--- SOURCE PASSAGE Enclosed Below ---

10 top command practical examples helps to analyze server performance

Top command provides a dynamic real-time view of a running system. It can display system summary information as well as list of processes of threads currently being managed by Linux Kernel.  Top Command provides a limited interactive interface for process manipulation as well as a much more extensive interface for personal configuration. We are going to see 10 top command practical examples helps to analyze server performance.

10 top command practical examples helps to analyze server performance

Syntax: top -hv|-bcHiOSs -d secs -n max -u|U user -p pid -o fld -w [cols]

When Started top for the first time you’ll be presented with three area’s as shown in below screenshot

top command output

Let’s divide each line as one row then we are going to discuss each and every row what each column means.

Row1:

top - 01:56:28 up  3:36,  1 user,  load average: 0.05, 0.06, 0.07

01:56:28 – System time

up 3:36 – Server uptime 3Hours and 36 Minutes

Load average 0.05 (Every 1 min average) 0.06 (Every 5 Minutes average) 0.07 (Every 15 Minutes Average)

Row2:

Tasks: 171 total,   1 running, 170 sleeping,   0 stopped,   0 zombie

2 row will provides you details about tasks and there status. It simple and straight forward that total processes, Running processes, Sleeping Processes, Stopped Processes and Zombie Process.

Zombie  Processes are the processes which are died and still in process queue.

Row3:

%Cpu(s):  0.0 us,  0.0 sy,  0.0 ni,100.0 id,  0.0 wa,  0.0 hi,  0.0 si,  0.0 st

3row gives you an cumulative CPU(s) usage in various aspects Let’s see what are those

0.0 us – User running process percentage of CPU

0.0 sy – System running process CPU percentage

User Running (us) + System Running (sy) = Total CPU Used

          ni, nice    : time running niced user processes
           id, idle    : time spent in the kernel idle handler
           wa, IO-wait : time waiting for I/O completion
           hi : time spent servicing hardware interrupts
           si : time spent servicing software interrupts
           st : time stolen from this vm by the hypervisor

Memory and Swap Utilization

Row4:

KiB Mem :  3871696 total,  2123424 free,   901076 used,   847196 buff/cache
KiB Swap:  2097148 total,  2097148 free,        0 used.  2700564 avail Mem

4 Row provides Memory (RAM) and Swap Utilization. “Buffers” represent how much portion of RAM is dedicated to cache disk block. “Cached” is similar like “Buffers”, only this time it caches pages from file reading.

R0w5:

  PID USER      PR  NI    VIRT    RES    SHR S  %CPU %MEM     TIME+ COMMAND

Process Identify (PID) Every command/script/task you run an command/GUI will be assigned with UNIQ process ID with round robin mechanism.

--- End of Enclosed SOURCE PASSAGE ---

- [SET OF TASKS]
1) Using the text on the top command, answer these short questions.
(a) What system time appears in the Row1 output?
(b) How many tasks are sleeping in the Row2 output?
(c) How many KiB of swap are listed as total?
2) List the six abbreviations that the text on the top command explains in the lines running from "ni, nice" to "time stolen from this vm by the hypervisor", each with the meaning given after its colon.

--- LISTED RECORDS Enclosed Below ---

HSE06 run on alpha-quartz SiO₂ (space group P3₂21), As substitutional on O, net magnetization 1 μB (q = +2), 0 μB (q = +1), metastable geometry for q = +1 (remark: it has rearranged away from the named sites; a lower state was found; such barriers missed their lab check, and real ones can be far lower) finished: classical hole trapping barrier from configuration-coordinate potential energy curves, defect charge +1 before capture = 1.42 eV, non-radiative hole-capture barrier by Marcus theory, starting from charge state +1 = 1.27 eV
HSE06 (relaxed in HSE06) run on oxygen vacancy (V_O) in amorphous indium gallium oxide with In:Ga = 1:2, site-averaged, EF at the CBM, relative to ½O₂ (remark: a learned potential made the glass; not checked against measurements; some of its traps are shallow in r2SCAN, and may ionise in a larger cell) finished: E_form, charge state 0 = 3.60 eV
transition-state theory on HSE06-D3(BJ)//r2SCAN+rVV10 run on hydroxylated monoclinic HfO2(-111), with 2.3 terminal OH and 2.3 bridging OH per nm², reaction O-Hf(NEtMe)3* + O3 → O-Hf(NEtMe)2(NMeCHMe-OOOH)* (oxidant's insertion; following O-H* + Hf(NEtMe)4 → O-Hf(NEtMe)3* + HNEtMe; the grafted Hf is bonded to two O of the surface), 1.31 nm² cell (remark: not checked against measurements; a barrierless path may exist; a higher saddle may lie on the way; a lower path may exist; a spin crossing wasn't calculated; one determinant describes ozone poorly) finished: log k (base 10, s⁻¹) relative to an intermediate as the starting state, T = 100 °C = 1.1, log k (base 10, s⁻¹) relative to an intermediate as the starting state, T = 200 °C = 3.4, log k (base 10, s⁻¹) relative to an intermediate as the starting state, T = 300 °C = 5.0, log k (base 10, s⁻¹) relative to an intermediate as the starting state, T = 400 °C = 6.1
r2SCAN run on a-InGaZnO (In:Ga:Zn = 2:1:2), Ga atom (bonded to 4 O; 2.31 Å from the defect) at an O vacancy holding two H (charge +2; as one H on metal and a hydroxyl; the missing O was bonded to 2 In, 1 Ga and 1 Zn; nearest metals Zn at 1.9 Å, In at 2.2 Å, Ga at 2.4 Å, In at 2.6 Å and Zn at 3.2 Å) (remark: such values missed their lab check; a learned potential made the glass) finished: C_Q(⁷¹Ga) = 9.1 MHz, quadrupolar asymmetry = 0.53
PBEsol run on ZrN (space group Fm3̄m), carbon atoms randomly occupying nitrogen lattice sites, 24% of N sites, equivalent to 12.0 per 100 total lattice sites finished: electronic density of states at the Fermi energy, N(EF) = 0.30 states/(eV atom)
HSE06 on r2SCAN geometries run on amorphous InGaZnO4 of low density (4.75 g/cm³), In atom (neighbours O at 2.05, 2.09, 2.13 and 2.14 Å; nearest metal Ga at 3.24 Å; 2.21 Å from the defect) at an O vacancy (charge +1; the missing O was bonded to 1 In and 2 Ga; nearest metals Ga at 1.9 Å, In at 2.2 Å, Ga at 2.6 Å, Zn at 3.2 Å and Zn at 3.3 Å) (remark: not checked against measurements; a learned potential made the glass; this method's Ga and In couplings were 30 to 70% too small in two measured radicals; the isotropic part lacks core polarization; this form is never the stable one in HSE06) finished: A_iso(¹¹⁵In) = 1021 MHz, ¹¹⁵In hyperfine interaction along the principal axis of weakest coupling = 983 MHz, ¹¹⁵In hyperfine coupling tensor principal component (intermediate in magnitude) = 985 MHz, largest-magnitude eigenvalue of the In-115 hyperfine matrix = 1096 MHz
rev-vdW-DF2//PBE0-D3(BJ) run on the gas-phase reaction Al(CH3CH(CH3)O)Cl2 → AlCl2 + CH3CH(CH3)O (remark: not checked against measurements) finished: reaction enthalpy at 298 K = 443.7 kJ mol⁻¹
detailed balance with unit sticking on r2SCAN+rVV10//rev-vdW-DF2 run on c-CH(SiCl₃)CHCHCHCH on CoSi₂(110) with mixed Co/Si termination (remark: the same calculation in rev-vdW-DF2 missed its lab check on binding energies) finished: log₁₀ of the desorption rate coefficient in s⁻¹ at 200 °C = 0.9, log₁₀ of the desorption rate coefficient in s⁻¹ at 300 °C = 4.2, log₁₀ of the desorption rate coefficient in s⁻¹ at 400 °C = 6.4
r2SCAN+rVV10 with PBEsol's Born charges and ε∞ run on a (001) superlattice of anatase TiO2 and GeO2, 1 and 1 cation planes in turn, stress-free, space group I-4m2, the ideal anatase cell's axes a ≤ b, single domain at 0 K and fixed strain (remark: this method missed its lab check) finished: finite-field dielectric constant along the stacking direction between ±1 MV/cm = 12.9, induced polarization P_ind (1 MV/cm, E ⊥ layers) = 1.05 μC/cm2, capacitive energy density with an electric field of 1 MV/cm across the layers = 0.53 J/cm³
r2SCAN-D4//ωB97X-D3(BJ) run on gas-phase dissociative electron attachment e⁻ + Rh(EtCp)(CO)2 → Rh(CO)2⁻ + EtCp (remark: not checked against measurements) finished: thermodynamic threshold energy at 0 K = 1.48 eV
r2SCAN molecular dynamics run on Cl/Si(100)-(2×1) (two Cl per dimer, one on each atom), one impact of a neutral 50 eV Ar atom, incident at 55° from the normal, on a line that passes 1.76 Å from Cl 1.9 Å above the top and 0.50 Å from Cl 1.9 Å above the top, slab at 0 K, depths below the host's highest atom, negative above it (remark: one trajectory, not a mean) finished: E_kin of the slab at 162.7 fs = 11.36 eV, E_kin of the slab at 414.7 fs = 10.04 eV
RPBE ΔSCF on r2SCAN+rVV10 geometries run on Ru(0001) with one hcp-bound O atom per four top-layer Ru atoms (2×2 periodicity), N atom (bonded to 2 C and Mo; N-C 1.46 Å, N-Mo 1.96 Å) of intact adsorbed Mo(NMe2)4, surface coverage 0.99 nm⁻² (remark: its lab check passed, but had no case like this; partly dissociated, with a bond stretched by over 18%) finished: N 1s core-level binding energy (CLBE, Fermi-level reference, aligned to one measured peak) = 398.15 eV
DLPNO-CCSD(T)/CBS//B3LYP-D4 plus ωB97M-V/SMD solvation with no outer waters run on aqueous complex-formation reaction Cu(H₂O)₄⁺ + C₇H₅N₂⁻ = Cu(C₇H₆N₂)(OH)⁰ + 3 H₂O, ligand, in any protonation state: benzimidazole (remark: the same calculation in ωB97M-V/SMD missed its lab check; the method's mean absolute error on like measurements is 9.5 log units) finished: common logarithm of the equilibrium binding constant at 25 °C = 20.7
PBEsol run on 6-atom Mo cluster on the Ti(0001) surface, putative global minimum, unreacted with the surface (remark: the same calculation in r2SCAN+rVV10 missed its lab check; rests on an intact structure that is metastable against reacting with the surface; the program warned about an electronic state; the slab's magnetism may be an artefact) finished: E/atom above the bulk metal = 0.84 eV, E_bind per atom, free-atom reference (positive = stable) = 6.27 eV, fragmentation energy into adsorbed clusters of 4 and 2 atoms = 1.15 eV, fragmentation energy into adsorbed clusters of 3 and 3 atoms = 1.27 eV
r2SCAN run on sapphire (Al₂O₃), N substitutional on O (remark: the spin is unsure; this charge state isn't settled) finished: m_loc(N), q = +4, PAW-sphere projection = 0.46 Bohr magnetons, m_loc(N), q = +1, PAW-sphere projection = 1.04 Bohr magnetons, m_loc(N), q = 0, PAW-sphere projection = 0.54 Bohr magnetons
r2SCAN ΔSCF on r2SCAN+rVV10 geometries run on Mo(110) with half a monolayer of O adsorbed at three-fold hollows in a (2×1) pattern, surface Mo atom (bonded to 2 O and 10 Mo, and to Cl of the adsorbate; 1.1 Å below the adsorbate-free surface's top heavy atom; one of 2 alike) beside reacted Si2Cl6 (split into Cl4Si2 (on O) and 2 × Cl (on Mo)), surface coverage 0.89 nm⁻² (remark: its lab check passed, but had no case like this; other products may be lower) finished: Mo 3d5/2 core-level binding energy (CLBE, Fermi-level reference, aligned to one measured peak) = 228.31 eV, ΔEB(Mo 3d5/2) relative to the substrate line = 0.41 eV, Mo 3d5/2 CLS in the initial-state approximation, relative to the substrate peak = 0.53 eV, Mo 3d5/2 XPS shift due to final-state effects, measured from the substrate's own peak = -0.12 eV
rev-vdW-DF2 run on the reaction Al(CH3)3* → Al(CH3)2* + CH3* on Al-terminated Al3Ta(110) (remark: this method puts whole depositions too far uphill) finished: ΔE of reaction with adsorbates at infinite separation = 0.18 eV
r2SCAN run on N on O's site in amorphous In-Ga-Zn oxide (In:Ga:Zn = 1:3:2), charge -1, as a nitride ion, with N bonded to Ga at 1.81 Å, Zn at 1.90 Å, Zn at 1.95 Å, Zn at 2.05 Å (remark: a learned potential made the glass) finished: highest local vibrational mode frequency of the defect (harmonic, frozen host) = 748 cm^-1, Bader effective charge of that N = -1.55 e
HISS run on oxygen vacancy with incorporated hydrogen near the interface between amorphous Al₂O₃ and the amorphous SiO₂ beneath it, at a depth of 1.2 Å in amorphous Al₂O₃ from interface 1 (remark: one site in one model; a nearby site is lower; a lower state of another sort isn't counted; includes a wider rearrangement of the stack; a lower structure may be missing; the passivant doesn't stay bonded at the defect; not checked against measurements) finished: binding energy of H relative to a free H atom (positive if bound), Fermi level at the VBM of amorphous Al₂O₃ = 5.07 eV
PBEsol run on polar orthorhombic (Pca21) ZrO2 with Sn on 6.25% of the cation sites, stress-free, one quasi-random Zr30Sn2O64 cell, single domain, axis 1 the long one and 3 along the polarization as counted from fluorite (remark: not checked against measurements) finished: stiffness matrix element C11 = 331 GPa, stiffness matrix element C22 = 368 GPa, stiffness matrix element C33 = 356 GPa, stiffness matrix element C23 = 119 GPa, stiffness matrix element C13 = 94 GPa, stiffness matrix element C12 = 130 GPa
optB88-vdW//rev-vdW-DF2 run on the reaction Rh(EtCp)(cod)(g) → Rh(s) + 39/4 C(s) + 21/4 CH4(g), cod: 1,5-cyclooctadiene (remark: this method missed its lab check, putting depositions too far uphill) finished: electronic energy change of the reaction, ΔE = -5.59 eV, ΔG at 200 °C with each gas at 1 bar = -8.63 eV, ΔG at 300 °C with each gas at 1 bar = -9.19 eV, ΔG at 400 °C with each gas at 1 bar = -9.73 eV
B2GP-PLYP-D3(BJ)//ωB97X-D3(BJ) run on gas-phase ion-pair formation e⁻ + GaMe(OEt) → Ga(OEt)⁺ + CH3⁻ + e⁻ (remark: not checked against measurements) finished: thermodynamic threshold energy at 0 K = 9.87 eV
r2SCAN-D4/SMD//B3LYP-D4 run on the aqueous cleavage of the B-O bond of [B(OH)F2-OSiH3]⁻ (a cluster model of borosilicate glass) by F⁻, 3 further explicit waters, etchant at 1 mol/L, dissociative path (remark: this method missed its lab check; continuum solvation is poor at so high a charge) finished: Δ‡G at 25 °C (greatest increase from the reactants or any preceding local minimum) = 111.9 kJ mol⁻¹, base-10 logarithm of the per-bond Eyring rate in s⁻¹ at 25 °C and an etchant concentration of 1 mol L⁻¹ = -6.8
LDA run on layered hexagonal phase of GaN with an erbium cation fraction of 8.33%, constrained to stay flat, zero pressure, one Ga₄₄Er₄N₄₈ SQS (remark: not checked against measurements) finished: cell length a = 3.338 Å, c lattice parameter = 4.656 Å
Computed values

A gallium–phosphorus divacancy in zincblende gallium phosphide in #216 (charge +1, spin 1/2, about Cs symmetry, nucleus: P with 3 Ga at 2.31 to 2.34 Å, 3.6 Å from the atom with the most spin, mean of 2 alike) was studied in DD-PBE0 on HSE06 geometries, where its N↑ − N↓ in the atom's Voronoi cell equals 0.063 electrons. gaseous CoCp(NH3) (name: ammine(cyclopentadienyl)cobalt) was studied in binary-encounter-Bethe (BEB) theory on Hartree-Fock orbitals with an ωB97M-V threshold (remark: not checked against measurements; Hartree-Fock's electronic state may differ from DFT's), where its total electron impact ionisation cross-section at 8 eV equals 0.708 Å², its total electron impact ionisation cross-section at 10 eV equals 1.69 Å², its total electron impact ionisation cross-section at 12 eV equals 2.77 Å², its total electron impact ionisation cross-section at 15 eV equals 4.20 Å², its total electron impact ionisation cross-section at 20 eV equals 7.09 Å² and its total electron impact ionisation cross-section at 30 eV equals 11.7 Å². The reaction Zr* + 4 F* + TMEDA(g) → Zr vacancy + ZrF4(TMEDA)(g) (TMEDA = tetramethylethylenediamine) at a top Zr atom (originally bonded to 6 F) on ZrF4 (β polymorph), (100) surface (surface unit cell of 1.54 nm²) was studied in rev-vdW-DF2//r²SCAN+rVV10 (remark: not checked against measurements), where its total reaction energy per atom removed equals 0.80 eV. Within transition-state theory on rev-vdW-DF2//r²SCAN+rVV10, the reaction O-H* + Ru(chd)(CO)3 → O-Ru(CO)3(chd·H)* (Ru(chd)(CO)3 = tricarbonyl(1,3-cyclohexadiene)ruthenium) at a full inhibitor layer of bis(dimethylamino)dimethylsilane (bound by SiMe2(NMe2)2 + H* → SiC4H12N* + C2H7N; 2.1 per nm²), less one molecule per cell, on amorphous SiO2 with 4.1 OH/nm² (A = 1.45 nm², P = 10 Pa) (remark: not checked against measurements; an unconfirmed saddle; one patch of a glass that a learned potential made; the product can fall back, so it assumes a further step that takes 1 s; the reference layer relaxed to a lower form; the slab has a lower form; with estimated vibrations) is found to have a log10 of the net rate per site in s⁻¹ at 150 °C, for this reaction in the absence of competing ones of -17.1, a log10 of the net rate per site in s⁻¹ at 250 °C, for this reaction in the absence of competing ones of -16.8 and a log10 of the net rate per site in s⁻¹ at 350 °C, for this reaction in the absence of competing ones of -16.6. A vacancy of P in zinc-blende InP in F-43m (charge +2, spin 1/2, about C3v symmetry, nucleus: In with 4 P at 2.55 to 2.59 Å, 3.99 Å from the atom with the most spin, mean of 3 alike) was studied in DD-PBE0 on HSE06 geometries (remark: this charge is never the stable one), where its N↑ − N↓ in the atom's Voronoi cell equals 0.004 electrons. Within transition-state theory on rev-vdW-DF2//r²SCAN+rVV10, trichloro(cyclopentadienyl)hafnium adsorbed on a full inhibitor layer of bis(dimethylamino)dimethylsilane (bound by SiMe2(NMe2)2 → SiC4H12N* + C2H6N*; 1.3 per nm²), less one molecule per cell, on bare W(110) (1.48 nm² cell, gas at 10 Pa) (remark: not checked against measurements; the inhibitors move aside, over an unknown barrier; with estimated vibrations) is found to have a log10 of the equilibrium fractional coverage of the molecular (non-dissociated) precursor state at 250 °C, ignoring its reactions of 0.0. the reaction CNH* → NH* + C* on Al-terminated θ-CuAl2(001) was studied in RPBE//rev-vdW-DF2 (remark: not checked against measurements), where its energy of reaction with all species adsorbed separately equals -1.38 eV. The band of the N-H stretch of hydrogen-bonded NH2 bonded to Al (one mode per cell) at the reacting site after the step N-H* + HfCl4 → N-HfCl3* + HCl on NH2/H-terminated AlN(10-10) (one NH2 on each surface Al, one H on each surface N) (0.9 nm² supercell) was studied in r²SCAN+rVV10 (remark: noisy force constants; the product may have lower forms), where its Cartesian force constant of the bonded pair projected onto the bond axis equals 37.5 eV/Å².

--- End of Enclosed LISTED RECORDS ---

- [ANSWER LIST]
1)
(a) 01:56:28
(b) 170
(c) 2097148

2)
- ni: time running niced user processes
- id: time spent in the kernel idle handler
- wa: time waiting for I/O completion
- hi: time spent servicing hardware interrupts
- si: time spent servicing software interrupts
- st: time stolen from this vm by the hypervisor